Labour candidates are standing in 31 wards, the Lib Dems and the Conservatives are each contesting 35 wards while the Green Party have candidates in all 36 wards.
Overall there are four independent candidates standing for election.
Tony Jefferson (Cons) said: “There’s going to be a big turnaround of councillors this year, on the one hand it’s good to have new blood coming in, but you’ll also lose a lot of valuable experience members have built up over the years.
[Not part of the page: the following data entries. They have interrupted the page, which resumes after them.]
Relaxed structures: amorphous As40Te34Se26

A learned potential made each cell by melting and quenching, and DFT then relaxed it at 0 K.

A cell of the glass, with its volume free (40 As, 26 Se and 34 Te atoms), relaxed in r2SCAN+rVV10:
100
Lattice="14.5435 0 0 0 14.5435 0 0 0 14.5435" pbc="T T T"
Se 7.18 3.857 0.017
Se 0.199 8.582 0.205
Te 10.128 6.703 0.503
Se 2.754 11.679 0.835
As 2.234 3.654 0.962
Se 5.987 13.743 1.043
As 12.332 10.5 1.108
As 13.257 2.685 1.621
As 6.444 11.437 1.65
Se 10.055 10.783 1.883
As 8.619 5.097 1.984
Te 6.756 6.952 1.981
As 13.173 8.308 2.047
Se 3.951 8.783 2.085
As 9.779 2.406 2.352
Te 1.095 1.849 2.459
Te 5.735 2.511 2.5
Se 2.407 5.535 2.476
As 4.146 11.121 2.701
Te 11.4 0.243 2.828
Te 13.72 12.085 2.758
Se 12.737 4.562 3.026
As 8.109 13.922 3.375
As 10.093 9.025 3.5
Te 0.265 9.599 3.718
As 7.91 1.823 3.867
Te 7.481 8.985 4.141
Te 4.258 0.785 4.176
As 10.993 3.55 4.336
As 1.342 4.614 4.448
As 4.94 5.184 4.351
Te 9.584 5.666 4.577
Se 10.04 13.902 4.823
Te 6.16 13.37 5.102
Se 4.279 7.429 5.269
Se 11.005 10.219 5.409
Te 1.139 7.134 5.497
Te 0.748 13.517 5.49
Se 3.307 3.963 5.689
Se 13.073 6.769 5.767
Se 7.834 10.974 6.04
Te 2.327 11.348 6.039
As 6.68 5.264 6.215
Se 0.443 2.338 6.826
As 5.719 10.13 6.828
As 8.977 2.234 7.033
As 12.68 1.636 7.093
As 11.982 4.019 7.11
As 10.437 8.534 7.057
Se 3.773 0.775 7.443
Te 6.502 2.958 7.445
As 4.945 6.581 7.462
As 12.858 8.261 7.632
As 1.473 0.278 7.678
Se 6.613 8.275 8.115
As 1.164 10.668 8.323
Te 8.782 14.49 8.354
As 13.841 4.848 8.573
Se 9.076 5.706 8.613
Se 5.469 11.72 8.636
As 10.202 3.605 8.777
Te 2.82 8.705 8.769
Te 9.801 10.169 9.032
Te 12.14 11.552 9.2
Se 12.564 1.155 9.445
Se 12.651 6.715 9.549
As 2.36 12.537 9.583
Te 4.263 1.016 10.118
As 4.778 9.943 10.118
Te 2.471 4.683 10.411
As 1.855 2.06 10.477
Te 5.848 4.79 10.514
As 9.547 1.051 10.612
Te 13.347 3.282 10.699
Se 0.345 13.321 10.773
As 8.447 5.289 10.938
Se 0.296 9.622 11.474
Se 3.38 11.402 11.458
Se 7.408 1.211 11.747
As 5.296 7.082 11.706
As 12.908 11.04 11.724
As 7.019 13.35 11.847
As 10.583 13.597 11.781
Te 7.829 7.665 11.876
Te 11.36 8.982 12.416
As 13.718 7.797 12.638
Te 2.027 6.118 12.734
As 1.785 1.608 12.937
As 1.384 13.667 12.905
Te 11.922 0.896 13.175
Te 4.384 1.495 13.322
Se 8.853 12.893 13.329
Te 11.478 5.032 13.417
As 5.011 13.292 13.451
Te 5.978 10.358 13.839
Te 4.498 6.258 14.131
Te 8.755 1.906 14.314
Te 14.258 4.385 14.393
As 3.437 9.554 14.402
Te 13.752 13.731 14.4

A cell of the glass, with its volume free (40 As, 26 Se and 34 Te atoms), relaxed in r2SCAN+rVV10:
100
Lattice="14.6239 0 0 0 14.6239 0 0 0 14.6239" pbc="T T T"
As 11.45 4.787 0.077
As 4.558 6.947 0.07
Se 6.955 6.74 0.229
Te 4.982 3.125 0.305
Te 13.546 6.267 0.51
Te 11.452 0.057 0.553
Te 2.656 9.901 0.614
Se 4.239 13.59 0.991
As 2.53 3.267 1.2
Te 10.673 9.415 1.516
As 2.036 14.491 1.599
Te 12.457 2.19 1.998
Te 4.953 9.576 2.113
As 8.498 4.234 2.367
As 14.568 8.997 2.398
Se 7.604 11.966 2.376
Te 0.761 11.533 2.475
Se 7.498 1.017 2.558
As 3.034 1.666 3.042
Te 10.48 5.777 3.141
As 8.866 13.823 3.282
Te 6.377 5.379 3.383
Se 1.789 7.734 3.434
As 9.247 10.602 3.449
As 7.773 8.612 3.75
Te 13.222 12.694 3.924
As 10.893 1.484 3.982
Se 0.854 1.934 4.032
As 8.602 2.535 4.139
As 12.766 8.944 4.089
As 3.21 9.585 4.224
Se 13.906 5.176 4.884
Te 9.433 7.251 5.232
Se 3.248 4.378 5.31
Se 4.496 12.554 5.333
As 2.488 13.835 5.331
As 14.125 7.486 5.585
Se 4.62 8.165 5.609
Se 8.168 13.956 5.616
As 6.552 9.671 5.68
As 13.09 10.811 5.72
Se 12.069 2.255 5.901
Se 6.793 5.175 5.887
As 1.591 2.805 6.158
As 10.349 13.16 6.158
As 11.993 4.674 6.276
As 5.134 3.505 6.537
Te 0.978 10.322 6.5
Se 9.747 10.817 6.611
Se 3.053 0.978 6.909
Te 13.883 13.897 7.184
Se 12.447 7.746 7.323
As 1.58 12.739 7.349
Te 7.618 8.595 7.835
Te 5.159 11.948 7.791
Se 1.387 6.811 8.117
Te 9.235 3.024 8.479
Se 10.416 13.626 8.525
Te 13.087 4.227 8.644
Te 3.812 9.662 8.647
Se 4.914 4.648 8.69
Te 6.262 0.688 8.918
As 10.252 11.23 8.928
As 13.79 6.769 9.087
As 2.743 3.835 9.341
Te 14.223 0.856 9.444
Te 8.783 5.464 9.581
Te 7.828 10.856 10.01
As 8.556 1.097 10.159
As 2.393 6.158 10.259
Te 14.463 9.784 10.302
As 5.289 13.471 10.535
Se 10.871 8.194 10.607
Te 2.315 10.935 10.65
Te 2.842 14.498 10.788
As 10.914 5.784 11.139
Te 6.197 7.421 11.157
Te 3.225 2.52 11.57
As 8.861 12.925 11.624
Te 13.065 14.339 11.62
Se 0.54 5.726 11.77
As 7.221 2.132 11.982
As 11.844 11.192 12.17
Te 14.352 8.131 12.716
As 4.318 8.445 12.668
As 6.91 5.466 12.785
As 11.502 8.774 12.839
Te 6.782 14.149 12.76
Te 12.559 3.201 12.914
Te 0.532 12.99 12.942
As 10.69 1.342 12.976
As 4.498 4.975 13.117
Te 5.64 10.721 13.144
Se 9.956 6.202 13.319
As 9.955 12.036 13.622
Se 8.778 2.631 13.723
As 3.46 12.062 13.914
Se 13.432 11.301 14
Se 9.078 9.807 14.131
Se 1.397 1.5 14.582

A cell of the glass, with its volume free (40 As, 26 Se and 34 Te atoms), relaxed in r2SCAN+rVV10:
100
Lattice="14.6928 0 0 0 14.6928 0 0 0 14.6928" pbc="T T T"
Te 11.536 0.323 0.057
As 7.443 12.131 0.136
Te 8.277 0.73 0.168
Te 6.04 9.832 0.228
Se 4.92 2.887 0.594
Se 1.233 9.327 0.593
Te 8.704 7.929 0.839
As 9.75 3.969 0.907
Te 10.922 6.296 1.215
As 2.93 1.84 1.317
As 0.606 11.44 1.571
Te 11.211 12.65 1.713
Se 1.86 3.89 1.793
As 6.235 5.78 2.194
Se 7.884 4.015 2.442
Te 2.878 12.458 2.54
Se 0.134 0.689 2.608
Te 3.767 8.304 2.686
As 6.112 9.546 2.878
Se 14.116 6.993 3.131
As 12.857 9.114 3.129
As 7.618 7.544 3.193
Se 10.62 1.471 3.274
As 0.256 2.975 3.407
As 8.121 14.264 3.522
Se 14.607 10.673 3.724
Te 9.775 10.903 3.683
Se 6.052 12.996 3.673
Te 3.605 1.228 4.036
As 4.988 4.695 4.103
As 11.529 14.096 4.12
As 1.612 14.16 4.129
As 12.485 5.553 4.187
Te 3.641 6.796 4.963
Se 7.397 1.292 5.052
As 9.414 2.663 5.059
As 2.047 3.026 5.201
As 9.553 13.037 5.156
Se 10.991 7.112 5.274
As 12.33 9.06 5.552
As 3.186 10.765 5.929
Te 13.05 2.229 5.955
Se 5.503 9.976 5.971
As 6.275 12.287 5.974
Te 0.057 8.133 6.215
Te 6.474 4.323 6.269
Te 13.846 4.9 6.42
Te 7.469 6.914 6.643
Te 14.641 12.05 6.922
As 4.045 12.974 6.864
As 10.674 1.628 6.977
Te 1.249 1.498 7.273
Te 9.561 9.281 8
Se 2.796 9.605 7.993
As 0.37 9.797 8.256
Te 3.785 1.185 8.392
Te 2.262 4.834 8.44
Te 10.816 3.763 8.476
Te 11.549 12.992 8.569
Te 8.259 0.589 8.863
Te 8.204 11.441 8.942
Se 4.943 12.284 8.974
As 14.069 13.611 9.013
As 8.245 7.272 9.128
Te 8.217 3.342 9.368
As 4.227 3.525 9.501
As 2.922 6.949 9.836
Te 12.376 7.376 10.055
As 2.778 12.027 10.102
As 5.251 6.265 10.163
Te 6.316 8.617 10.398
Te 10.469 14.66 10.518
Se 14.523 12.129 10.821
Se 13.991 4.161 11.012
As 11.841 9.628 11.431
As 9.309 11.574 11.436
Se 10.802 5.935 11.495
As 1.095 8.872 11.47
Te 3.42 14.004 11.743
Se 3.494 3.607 11.844
Te 3.395 10.079 11.791
Se 9.523 9.165 11.905
Se 6.476 1.896 12.034
As 1.791 6.53 12.035
Te 6.896 12.234 12.228
As 13.068 2.416 12.445
As 5.139 5.301 12.489
As 12.998 5.714 12.601
Te 12.736 13.268 12.649
Te 0.804 1.543 12.738
As 8.813 2.043 12.65
As 0.095 10.139 13.328
Se 8.841 4.371 13.406
Se 3.645 6.848 13.544
Se 12.636 9.058 13.631
Se 2.245 13.079 13.768
As 5.705 0.908 14.076
As 0.092 14.177 14.111
Se 12.804 3.931 14.294
Se 9.712 11.456 14.5

A cell of the glass, with its volume free (40 As, 26 Se and 34 Te atoms), relaxed in r2SCAN+rVV10:
100
Lattice="14.6532 0 0 0 14.6532 0 0 0 14.6532" pbc="T T T"
Te 4.099 13.958 0.057
As 9.183 1.39 0.435
Te 0.476 5.436 0.51
Te 4.254 5.876 0.622
Se 2.797 2.375 0.697
Se 7.32 14.548 0.763
Te 9.01 11.177 0.95
As 0.555 12.139 0.918
As 9.235 7.222 1.369
As 10.699 9.231 1.435
Se 3.58 10.455 1.775
Te 10.898 0.073 1.959
Te 11.368 5.858 1.952
Te 8.63 3.356 2.242
Te 14.403 9.927 2.173
Te 14.621 1.352 2.489
Te 5.861 3.545 2.57
Te 5.927 8.567 2.761
As 3.949 12.356 3.229
As 7.113 14.634 3.159
As 4.963 1.2 3.322
As 11.244 2.077 3.634
Se 12.645 11.168 3.554
Se 2.66 3.804 3.735
Te 8.074 6.977 3.712
Se 6.326 12.411 3.656
Te 12.491 7.396 4.048
As 1.793 1.597 4.384
As 13.124 0.625 4.524
Se 2.634 7.171 4.459
Te 13.77 5.135 4.969
As 4.664 8.35 5.07
Te 3.166 10.658 5.138
Se 9.639 13.571 5.216
As 9.482 1.422 5.268
Te 0.893 13.022 5.369
Se 5.215 1.375 5.741
Se 10.023 4.27 5.822
As 2.598 5.118 5.762
As 13.511 11.43 5.804
As 14.57 2.124 5.935
As 6.598 3.335 5.875
Se 14.529 9.232 6.021
As 9.977 7.198 6.227
Te 10.321 9.826 6.664
As 12.082 4.426 6.94
Se 6.657 10.496 6.921
As 11.299 13.701 6.904
Te 4.98 5.173 6.973
Se 10.921 1.424 7.202
Te 3.946 12.992 7.489
Te 0.776 0.355 7.667
Se 11.823 6.733 7.841
Se 8.07 7.13 7.773
Te 7.414 2.707 8.329
As 3.34 9.344 8.3
As 8.344 9.491 8.328
Te 0.971 6.668 8.398
As 14.442 9.096 8.456
As 5.168 11.036 8.709
Te 9.943 12.486 8.818
As 4.859 2.436 8.956
Se 1.496 10.684 9.061
Te 1.194 2.912 9.246
As 12.219 11.168 9.233
As 7.151 13.669 9.799
Te 4.619 14.49 9.839
Te 10.273 5.66 9.967
Te 11.785 2.006 10.357
Se 3.964 8.328 10.376
Se 11.356 9.346 10.542
As 12.551 4.528 10.704
As 2.228 6.632 10.698
Se 13.33 12.616 10.834
As 8.213 1.015 10.896
Te 6.089 5.426 11.157
As 4.857 3.09 11.4
As 0.664 2.692 11.78
Te 0.15 7.787 11.815
Te 7.506 10.162 11.839
Se 2.149 0.813 11.994
As 7.071 12.731 12.116
As 13.344 1.194 12.215
Te 9.421 4.094 12.386
Se 6.429 1.629 12.482
Te 9.438 13.915 12.476
As 10.846 10.518 12.61
As 13.249 11.129 12.734
As 11.854 4.9 13.073
Te 7.182 5.4 13.638
Se 1.565 11.195 13.562
Se 3.372 7.744 13.789
As 2.509 4.295 13.912
Se 11.41 8.523 13.867
As 3.871 11.392 14.184
As 1.729 0.395 14.322
Te 12.524 2.67 14.254
As 0.983 7.868 14.336
Se 7.146 9.926 14.396
Se 13.129 12.767 14.5

A cell of the glass, with its volume free (40 As, 26 Se and 34 Te atoms), relaxed in r2SCAN+rVV10:
100
Lattice="14.5656 0 0 0 14.5656 0 0 0 14.5656" pbc="T T T"
Te 10.429 1.417 0.025
As 5.028 10.524 0.1
Se 11.305 12.045 0.433
Se 12.699 7.845 0.618
Se 7.358 9.991 0.562
Te 1.129 11.129 0.564
As 2.013 4.87 0.876
Se 3.833 14.182 0.885
As 1.776 0.86 1.241
Te 10.288 8.476 1.295
As 11.99 14.304 1.31
As 3.241 6.899 1.699
Te 7.373 1.397 1.967
As 9.358 4.473 2.183
Se 4.716 9.696 2.353
As 13.068 4.948 2.464
As 10.165 11.427 2.543
As 5.67 4.566 2.694
Te 1.031 7.909 2.778
Se 2.731 2.359 2.885
Te 0.596 13.684 2.907
Te 6.934 13.384 2.958
Se 13.467 2.613 3.237
As 7.649 5.99 3.151
As 4.335 13.749 3.223
As 3.287 11.418 3.264
As 9.135 2.471 3.642
Se 11.019 5.451 3.631
Te 11.898 9.824 3.628
Te 10.722 13.831 3.567
Se 4.14 6.065 3.776
Se 14.424 6.075 4.142
As 5.683 2.737 4.405
As 0.948 2.946 4.464
Te 7.337 9.781 4.711
Te 14.544 10.873 5.222
Te 0.926 0.386 5.402
Se 7.987 5.6 5.459
Se 3.846 10.586 5.452
As 7.753 3.218 5.616
As 6.583 11.85 6.137
Se 12.197 0.665 6.258
Te 3.895 3.39 6.27
As 9.473 9.637 6.375
As 12.259 4.56 6.62
Te 3.421 0.734 6.718
As 12.74 12.004 6.83
Te 9.187 12.232 6.789
As 12.989 8.272 7.014
Te 2.059 11.848 6.991
Te 1.779 6.934 7.177
Se 14.234 3.464 7.399
As 10.384 1.222 7.701
As 7.696 8.519 7.814
Se 10.397 3.663 7.86
As 13.917 0.982 8.026
Se 5.034 6.482 8.06
Se 11.808 6.479 8.116
Se 11.833 10.045 8.173
As 0.399 8.757 8.446
Te 6.014 10.522 8.402
Se 14.195 12.816 8.501
As 6.936 5.143 8.607
Te 6.797 14.354 8.805
Te 2.792 5.614 9.363
As 11.922 0.598 9.55
Se 5.789 3.241 9.554
As 8.057 12.224 9.781
Se 8.724 8.052 9.977
As 7.773 1.967 10.095
Te 14.299 5.107 10.175
Te 3.586 13.122 10.164
As 7.197 6.314 10.749
As 0.089 7.641 10.666
Se 11.569 2.519 10.907
Te 0.646 0.937 11.048
Te 12.145 8.424 11.166
Te 3.399 1.061 11.35
Te 10.295 13.118 11.354
Se 8.748 4.588 11.563
Se 2.247 10.172 11.601
Te 13.178 10.93 12.111
Te 6.594 11.935 12.057
As 0.973 4.013 12.313
Te 6.955 1.289 12.504
As 2.854 12.302 12.563
As 12.43 1.314 12.819
As 5.211 4.931 12.787
As 8.52 10.391 13.024
Te 4.323 8.5 13.085
As 11.96 6.593 13.244
As 0.516 9.48 13.231
Te 0.467 13.387 13.181
As 7.341 3.768 13.397
Se 1.263 6.132 13.498
As 9.05 12.689 13.643
Se 9.663 6.899 13.742
Te 13.577 3.357 13.927
Te 3.834 3.278 14.315
Te 6.067 6.739 14.493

I think we have a high quality of candidates at these elections, but should they be elected they will have to hit the ground running because there’s an awful lot of hard work to do.
“It was simply a timing issue that we were not able to field a candidate in Harbury, we could not find a suitable candidate in such a short time frame.”
Peter Moorse, who is stepping down as Lib Dem leader at next month’s election, said: “’The Lib Dems have lots of new and enthusiastic candidates coming forward so it seemed a sensible time to step down after 23 years on the district council.
“A number of other councillors are also standing down so I’m hoping that after the election we’ll be seeing some different faces, bringing new ideas to the council.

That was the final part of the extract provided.